Former United Nations chief Kofi Annan yesterday handed to the Myanmar government a report into the troubled Rakhine state.

State Counsellor Aung San Suu Kyi and the national government asked for a frank appraisal of the situation and Kofi Annan and his fellow commissioners certainly delivered.

The Commission has developed an impressive set of common-sense, focused recommendations that if fully implemented could bring the sort of progress that has been missing in Rakhine State for decades. The ball is now in Suu Kyi’s court, and we’ll see if she can meet the high expectations created when she first asked Kofi Annan to lead this effort.

Suu Kyi should step up and led efforts to ensure the timely and effective implementation of these recommendations, both in the short and long-term, while using her political legitimacy to face down extremists on all sides and ensure going forward that government security forces respect rights and hold their personnel accountable for any violations.

She has the moral authority and political support to make it happen, and everything to gain in this endeavor. She should seize this opportunity to lead Rakhine state out of this morass using these recommendations and operating with the blessings of the UN and governments around the world.

The Commission has really put its finger on a key issue when it focuses on formal and informal restrictions on freedom of movement and the cascading, highly damaging impacts those have on human rights, ability to earn a living, and access to basic services.
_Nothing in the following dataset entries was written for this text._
DFT results

We ran r2SCAN+rVV10 on Ta5Cr (Cmmm) and found that its density of states N(E) averaged over approximately E_F ± 0.4 eV is 1.101 states/eV per atom. We ran DFT (PBEsol) on the (10-11) surface plane of U2PN2 (P-3m1) (d_slab = 5.8 Å) and found that its computed energy gap is 0.0 eV. When the (110) surface plane of TiNi2Cu (P4/mmm) (d_slab = 10.7 Å) is calculated with DFT (LDA), the computed energy gap is 0.0 eV. When a neutral palladium vacancy (site 1 of 5) in Y3Pd12Ag (P4/mmm) (relative to the pure elements, supercell of 32 atoms) is calculated with PET-OMat-S (machine-learned potential), the energy of formation is 1.5 eV. When the (100) surface of SrPdAl3 (I4mm) (10.8 Å film) is calculated with hybrid DFT (HSE06), the computed energy gap is 0.0 eV. When the (10-10) surface of KBaBi (P63/mmc) (10.5 Å film) is calculated with vdW-DF2, the E_vac − E_F is 3.7 eV. When WAlGe (I4mm) is calculated with r2SCAN+SOC, the density of states N(E) averaged over approximately E_F ± 0.4 eV is 0.410 states/eV per atom and the formation energy referenced to the I4/mmm phases of WGe2 and WAl2 is -98.31 meV atom⁻¹. We ran r2SCAN+SOC on a neutral titanium-on-hafnium antisite (site 2 of 2) in Hf3TiN4 (P4/mmm) (relative to the pure elements, supercell of 32 atoms) and found that its energy of formation is 0.0 eV.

{"compound": "tetragonal Ca2PbGe2(201) surface", "space_group": "P4/mbm", "method": "DFT (r2SCAN)", "work function φ [eV]": 3.6}
{"compound": "Mn5FeCo4", "space_group": "P4/mmm", "method": "DFT (r2SCAN)", "E_f [eV/atom]": -0.1}
{"compound": "orthorhombic Zr3Ag4Zn2", "space_group": "Cccm", "method": "DFT (r2SCAN)", "density ρ [g/cc]": 8.62, "energy relative to competing phases [meV/atom]": 24, "cohesive energy (E_coh) [eV/atom]": 3.65, "D(EF) [per eV per atom]": 0.33}
{"compound": "half-Heusler NdPdBi", "method": "r2SCAN+rVV10", "largest eigenvalue of κ_lat (r2SCAN, phonon BTE, T = 300 K) [W/mK]": 5.25}
{"compound": "orthorhombic Nd2Zn2Ga3", "space_group": "Cmcm", "system": "spin-orbit: if heavy", "method": "anisotropic Eliashberg theory in r2SCAN", "anisotropic Migdal–Eliashberg critical temperature Tc (r²SCAN, SOC-corrected where applicable) [K]": 1.7}
{"compound": "orthorhombic HfTi2N", "space_group": "Cmmm", "method": "DFT (r2SCAN)", "V/N [Å³ per atom]": 15}
{"compound": "tetragonal strontium nickel molybdate", "method": "Boltzmann equation in the hybrid HSE06", "remark": "without scattering by spins", "κph anisotropy ratio (max/min, 300 K, HSE06-BTE)": 1.12, "lowest directional lattice thermal conductivity at room temperature from the Boltzmann transport equation with HSE06 [W/mK]": 2.27, "average lattice thermal conductivity at room temperature from the Boltzmann transport equation (HSE06) [W/mK]": 2.36}
{"compound": "triclinic PbCuAsO4", "space_group": "P-1", "system": "temperature: 600, bands: hse06, doping: 19", "method": "r2SCAN's bands fitted to HSE06's (with spin-orbit coupling)", "bandgap of the input band structure (HSE06 with spin-orbit coupling, negative if the bands overlap) [eV]": 3.05}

{"compound": "HgGaTeI", "system": "neutral Ga_Te center in a sheet, 36-atom cell", "method": "HSE06 hybrid DFT", "calculated widest gap near the Fermi level [eV]": 1.234, "net spin moment of the cell [μB]": 1, "largest spin moment on one atom [μB]": 0.134}
{"compound": "Ca2BiTaO6", "space_group": "R-3", "system": "Zr substituting for Bi, 1 in 4", "method": "DFT (PBEsol)", "calculated widest gap near the Fermi level [eV]": 2.258, "calculated gap between filled and empty levels [eV]": 0.000}
{"compound": "W2Mo3Se10", "system": "Ta_Mo center (site 3 of 3) in a sheet, 16.7% Ta", "method": "r2SCAN meta-GGA", "calculated widest gap near the Fermi level [eV]": 1.476, "calculated gap between filled and empty levels [eV]": 0.000}
{"compound": "LaAlB2O6", "space_group": "R-3, rhombohedral", "system": "S_O center, 2.38% S", "method": "DSH", "calculated widest gap near the Fermi level [eV]": 7.588, "calculated gap between filled and empty levels [eV]": 7.588}
{"compound": "In3Ga2AlSb6", "space_group": "P2", "method": "r2SCAN meta-GGA", "calculated widest gap near the Fermi level [eV]": 0.309, "calculated gap between filled and empty levels [eV]": 0.309}
{"compound": "Pb4Sn3Se2Te5", "space_group": "Cm, monoclinic", "system": "Na_Pb center (site 4 of 4), 1 in 12", "method": "r2SCAN meta-GGA", "calculated widest gap near the Fermi level [eV]": 0.536, "calculated gap between filled and empty levels [eV]": 0.000}
{"compound": "AgCoCl3", "system": "2D form", "method": "HSEsol", "calculated widest gap near the Fermi level [eV]": 3.213, "calculated gap between filled and empty levels [eV]": 3.213, "largest spin moment on one atom [μB]": 2.635}
{"compound": "Ba2ZrPdO6", "space_group": "Fm-3m", "system": "Ta substituting for Zr, 1 in 4", "method": "DFT (PBEsol)", "calculated widest gap near the Fermi level [eV]": 0.581, "calculated gap between filled and empty levels [eV]": 0.000}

Calculated properties

Q: What does SG4 give for monoclinic Ca1 La1 Pd1 Zn2 (#5)?
A: The D(E) averaged from about 0.4 eV below to about 0.4 eV above EF is 0.627 states/eV per atom and the ΔH_mix relative to Ca2PdZn2 (Immm) and La2PdZn2 (Immm) is 13.22 meV/atom.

## (110)-oriented HfO₅Sc₂ surface (space group Cmcm), against: GaAs
band alignment (HSE06, as a correction to r2SCAN) results
HSE06 conduction band offset relative to GaAs: 3.21 eV
hole barrier height Φh from GaAs (HSE06): 2.02 eV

Unless the Myanmar government can break the lock that Rakhine extremists and corrupt officials have on whether people can move for economic and social purposes, many of the other reforms will likely fail.

The Myanmar government should recognize that development and accountability for rights abuses are not mutually exclusive. The Rakhine Commission touches on the lack of accountability for the rights violations that took place during the so-called ‘clearance operations’ and states that an independent and impartial investigation is critical.

Such an investigation, carried out by international professionals, is knocking on Myanmar’s door. Aung San Suu Kyi and her government should let the fact-finding mission into the country, and allow them to investigate in line with their mandate.

The Commission’s straightforward approach to the thorny issues of statelessness, ethnicity and vulnerability to rights abuses is really about making the best of a very bad situation. The Myanmar government has promised to faithfully implement the recommendations of the Commission and this will be the key test of that commitment. The Myanmar government must face down Rakhine extremists and their supporters in so-called ‘race and religion’ movements throughout the country and firmly commit to reform of the 1982 Citizenship Act. The Commission has done Myanmar an important service by setting out the case for the urgency of that reform, and in reality, that commitment is probably the only thing that will convince Rohingya to fully participate in the long-stalled nationality verification process.

Myanmar needs to throw its full weight behind the Commission’s recommendations, and especially not blink in dealing with the harder stuff, such as ensuring freedom of movement for all communities, prosecuting officials who use their positions to abuse rights or extort people, and ensuring humanitarian access and facing down Rakhine extremists who try to obstruct those operations and intimidate UN staff. And so while it’s not in the report, or covered by the mandate of the Rakhine Commission, Myanmar has systematically pursue historical accountability for rights abuses committed by all sides in both the 2012 violence and the 2016-17 "clearance operations." Such actions would net many of the extremists determined to use violence, since it’s no exaggeration to say that the same people who were whipping up violence in June and October 2012 are still at it today.

A fundamental concern remains, which is how will the Myanmar government deal with the Rakhine Commission’s recommendations versus those of the Myanmar committee led by first Vice-President Myint Swe? That national Myanmar commission arrived in a very different place with different approaches than the Rakhine Commission, and there were areas of overlapping mandates that further complicate the situation. The government should be decisive and bold in going forward with the Rakhine Commission recommendations that reflect the much higher levels of cohesiveness, vision and confidence than what Myint Swe and his commission produced.